APPLYING KNOWLEDGE AND UNDERSTANDING
At the end of the course student will be able to...
  • Provide advice and suggestions on essential elements of constitutional and political reform.
  • Explain the aims of combining a diachronic and synchronic approach to legal knowledge.
  • Apply basic comparative methods to their understanding of public law.
  • Develop skills in legal reasoning.

Teaching methods
  • Face-to-face lectures
  • Guest speaker's talks (in class or in distance)
  • Case studies /Incidents (traditional, online)
  • Individual assignments
  • Group assignments
DETAILS
  • We often have distinguished public law scholars hosed at Bocconi and therefore we take this opportunity for them to give talks to our class on specific topics.
  • Students are required to orally present a case study (as part of a team) and furthermore, students have the option of writing a short take-home paper which must be handed in by the end of the semester break (length of up to 1500 words). 
  • All classes are a combination of lectures and discussion.

Assessment methods
  Continuous assessment Partial exams General exam
  • Written individual exam (traditional/online)
  •   x x
  • Group assignment (report, exercise, presentation, project work etc.)
  •   x  
  • Peer evaluation
  •   x  
    ATTENDING STUDENTS
    1. In-class participation including a group presentation. Attending Students are expected to ensure regular class attendance and to actively participate in class discussions and teamwork. This assesment method is aimed to test the students’ ability to interact in a constructive way and to think critically about the content of the course (20% of the final grade).
    2. Partial take home exam consisting of one short essay (1500 words +/-10 %). Students answer one from a choice of three questions provided by the instructors. The precise deadline to hand in the papers are communicated during the first week of the course. This assesment will test the students ability to think critically about the course content. It requires students to take a stance on one key issue discussed in class and to defend their opinions by adressing arguments and counter-arguments (30% of the final grade).
    3. Final written exam consisting of a mix of multiple choice, short definitional questions, and one essay question. This assessment method is aimed to test the students’ substantive knowledge of the course content and their ability to describe it, summarize it, and contextualize it also by establishing connections between the various macro-themes dealt with (50% of the grade).

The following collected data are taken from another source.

Relaxed structures from a DFT study of Er on Si's site in Si3N4 (P63/m)

They can include metastable forms and reference structures, such as a clean host or a free molecule. Learned potentials proposed many of the starting structures, and made any amorphous part.

A periodic cell (ErN96Si71, atomic moments summing to 0.7 μB), relaxed in r2SCAN:
168
Lattice="0 13.1731 0 11.4083 6.5866 0 -3.8028 6.5866 -11.6244" pbc="T T T"
N -2.228 8.578 -10.895
N 1.021 11.007 -10.898
N 3.77 10.953 -10.898
Si 5.327 11.626 -10.899
Si -2.188 11.662 -10.899
Si 2.406 12.024 -10.9
N -2.315 13.412 -10.899
N 5.141 13.364 -10.899
Er 7.508 13.803 -10.898
N 1.343 15.121 -10.9
Si -0.221 15.845 -10.897
N 0.012 17.561 -10.896
N 4.794 17.594 -10.898
N 7.621 17.646 -10.898
N -2.823 17.683 -10.897
Si 1.603 18.242 -10.895
Si -1.327 18.613 -10.895
Si 6.206 18.598 -10.898
N 1.404 19.962 -10.895
N 5.211 21.763 -10.897
Si 3.608 22.407 -10.898
N 6.244 11.278 -9.452
N 7.612 21.966 -9.453
N -1.452 6.398 -9.442
Si -1.492 8.176 -9.449
N 0.094 8.804 -9.4
Si 0.233 10.518 -9.437
N -1.351 11.214 -9.446
N 2.388 12.966 -9.445
Si -2.407 14.334 -9.448
Si 5.094 14.321 -9.381
Si 2.177 14.687 -9.442
N -1.031 15.387 -9.435
N 3.752 15.38 -9.447
Si 4.003 17.086 -9.449
N 2.418 17.791 -9.438
N 6.166 19.557 -9.444
Si 1.424 20.906 -9.435
Si 6.024 21.275 -9.443
N 2.834 21.894 -9.446
Si 7.811 23.676 -9.434
N 6.591 15.064 -9.34
Si 7.399 15.773 -8.058
N 7.59 17.529 -8.089
Si -1.392 5.441 -7.979
N -2.372 8.582 -7.996
Si 3.604 9.24 -7.988
N 1.025 11.013 -7.982
N 3.793 10.951 -8.002
N 8.612 11.008 -7.987
Si -2.221 11.637 -8.014
Si 5.365 11.652 -7.97
Si 2.43 12.021 -7.984
N -2.405 13.372 -8.002
N 1.358 15.14 -7.986
Si -0.216 15.861 -7.979
N -0.009 17.578 -7.984
N 4.81 17.574 -7.996
Si 1.588 18.238 -7.982
Si 6.215 18.585 -8.008
N 1.414 19.959 -7.985
N 5.199 21.741 -7.991
N 5.058 13.336 -7.94
N -1.387 11.197 -6.552
N 6.2 19.538 -6.553
N -1.41 6.382 -6.527
Si 1.384 7.738 -6.533
Si -1.583 8.112 -6.537
N 2.793 8.746 -6.54
N 0.011 8.782 -6.524
Si 0.206 10.501 -6.542
Si 7.81 10.495 -6.531
N 6.226 11.202 -6.536
N 2.381 12.967 -6.532
Si 5.182 14.327 -6.528
Si 2.21 14.692 -6.535
N 6.609 15.32 -6.541
N -1.023 15.354 -6.535
N 3.801 15.37 -6.536
Si 4.008 17.081 -6.539
N 2.421 17.783 -6.532
Si 8.99 20.91 -6.548
Si 6.022 21.266 -6.541
N 7.608 21.952 -6.545
N -0.005 4.384 -5.061
Si 1.587 5.06 -5.075
Si -1.384 5.426 -5.075
N 1.41 6.786 -5.082
N 5.178 8.549 -5.093
Si 3.594 9.256 -5.089
N 1.01 11 -5.086
N 3.796 10.975 -5.089
N 8.616 11.001 -5.082
Si 5.387 11.655 -5.081
Si 2.414 12.02 -5.084
N 5.209 13.376 -5.073
N 1.38 15.147 -5.085
N 8.993 15.139 -5.078
Si -0.211 15.835 -5.07
Si 7.402 15.831 -5.098
N 4.812 17.587 -5.089
N 7.601 17.555 -5.106
Si 9.191 18.238 -5.099
Si 6.219 18.596 -5.095
N 9.012 19.961 -5.103
N 2.417 4.611 -3.621
N 6.188 6.376 -3.647
Si 1.383 7.734 -3.629
Si 6.012 8.1 -3.64
N 0.006 8.777 -3.626
N 2.78 8.764 -3.637
N 7.6 8.783 -3.644
Si 0.204 10.494 -3.639
Si 7.81 10.495 -3.63
N 6.223 11.195 -3.631
N 2.388 12.973 -3.634
N 10.003 12.953 -3.617
Si 5.19 14.329 -3.63
Si 2.218 14.704 -3.629
Si 9.826 14.681 -3.631
N -1.004 15.326 -3.627
N 6.602 15.333 -3.633
N 3.813 15.371 -3.641
Si 4.01 17.088 -3.632
N 10.028 17.787 -3.641
Si 8.984 20.912 -3.648
Si 1.582 5.049 -2.159
Si 6.234 5.432 -2.192
N 1.402 6.785 -2.173
N 5.159 8.55 -2.191
Si 3.585 9.275 -2.189
N 1.007 11.007 -2.183
N 3.793 10.991 -2.181
N 8.614 10.986 -2.174
Si 5.39 11.654 -2.182
Si 2.409 12.029 -2.185
Si 10.018 12 -2.162
N 5.218 13.375 -2.179
N 1.428 15.171 -2.169
N 9.004 15.155 -2.18
Si 7.409 15.826 -2.186
N 7.597 17.537 -2.173
N 4.828 17.601 -2.191
Si 9.169 18.238 -2.206
N 8.861 19.923 -2.235
Si -0.21 2.601 -2.11
N -0.015 4.358 -2.08
Si 8.895 7.733 -0.793
N 10.391 8.479 -0.829
N 3.896 15.391 -0.766
Si 4.036 3.932 -0.735
N 2.453 4.627 -0.727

    The final mark is determined as a sum of class participation and group presentation (20%), the mid-term take home exam (30%), the final in-class exam (50%).

    NOT ATTENDING STUDENTS

    For non attending students, 100% of the grade will be determined by an in class exam consisting of a mix of multiple choice, short definitional questions, and one essay question. The exam is based only on the textbook M. TUSHNET, Advanced Introduction to Comparative Constitutional Law, 2018, 2nd ed.


    Teaching materials
    ATTENDING STUDENTS
    • Selected Chapters of M. TUSHNET, Advanced Introduction to Comparative Constitutional Law, 2018, 2nd ed.
    • Additional articles as indicated in the syllabus, made available through Bboard by the instructors.
    • Readings, cases and materials provided during the course of the semester, made available through blackboard or distributed in class.
    • Slides and Class Notes.
    NOT ATTENDING STUDENTS

    M. TUSHNET, Advanced Introduction to Comparative Constitutional Law, 2018, 2nd ed.